Method 1: DataX configuration file template

python bin/datax.py -r mysqlreader -w hdfswriter

Method 2: Official Documents https://github.com/alibaba/DataX/blob/master/README.md

2. Synchronize Mysql data to HDFS cases

2.1 TableMode of mysqlreader

Use attributes such as table, column, and where to declare the data to be synchronized

mysql_to_hdfs_T.json

{
    "job": {
        "content": [
            {
                "reader": {
                    "name": "mysqlreader",
                    "parameter": {
                        "column": [
                            "id",
                            "name",
                            "region_id",
                            "area_code",
                            "iso_code",
                            "iso_3166_2"
                        ],
                        "where": "id>=3",
                        "connection": [
                            {
                                "jdbcUrl": [
                                    "jdbc:mysql://hadoop102:3306/gmall"
                                ],
                                "table": [
                                    "base_province"
                                ]
                            }
                        ],
                        "password": "123456",
                        "splitPk": "",
                        "username": "root"
                    }
                },
                "writer": {
                    "name": "hdfswriter",
                    "parameter": {
                        "column": [
                            {
                                "name": "id",
                                "type": "bigint"
                            },
                            {
                                "name": "name",
                                "type": "string"
                            },
                            {
                                "name": "region_id",
                                "type": "string"
                            },
                            {
                                "name": "area_code",
                                "type": "string"
                            },
                            {
                                "name": "iso_code",
                                "type": "string"
                            },
                            {
                                "name": "iso_3166_2",
                                "type": "string"
                            }
                        ],
                        "compress": "gzip",
                        "defaultFS": "hdfs://hadoop102:8020",
                        "fieldDelimiter": "\t",
                        "fileName": "base_province",
                        "fileType": "text",
                        "path": "/base_province",
                        "writeMode": "append"
                    }
                }
            }
        ],
        "setting": {
            "speed": {
                "channel": 1
            }
        }
    }
}

MysqlReader – TableMode format:

HDFSWriter format:

The HFDS Writer does not provide the nullFormat parameter: that is, the user cannot customize the storage format in which null values are written to the HFDS file.
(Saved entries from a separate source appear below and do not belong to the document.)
Computed values

Crystal  Symmetry  Functional  Remark  Formation energy [eV per atom]
InGa3O6  Cm  r2SCAN  -  -2.01
Sn4CdSTe4  R3m  r2SCAN  -  -0.31
Bi2H2ClI3  P3m1  rVV10  -  -0.41
Cd2HgZnTe4  P-4m2  AM05  doubtful: it includes the strain energy of another functional's geometry  -0.34
RhAl3  P63/mmc  r2SCAN+rVV10  -  -0.68
Sc2NiAg  Fm-3m  SCAN  doubtful: it includes the strain energy of another functional's geometry  -0.40
Mg2HfZr3In6  I4mm  PBEsol  -  -0.25
LaInAl2N4  I-4  MS1  -  -0.95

By default, HFDS Writer will store null values as empty strings (''), while Hive's default null value storage format is \ N. Therefore, there will be a problem in importing DataX synchronized files into Hive table later.

Solution

Modify the source code of DataX HDFS Writer and add logic to customize the null value storage format https://blog.csdn.net/u010834071/article/details/105506580

When creating a table in Hive, specify null value storage format as empty string (')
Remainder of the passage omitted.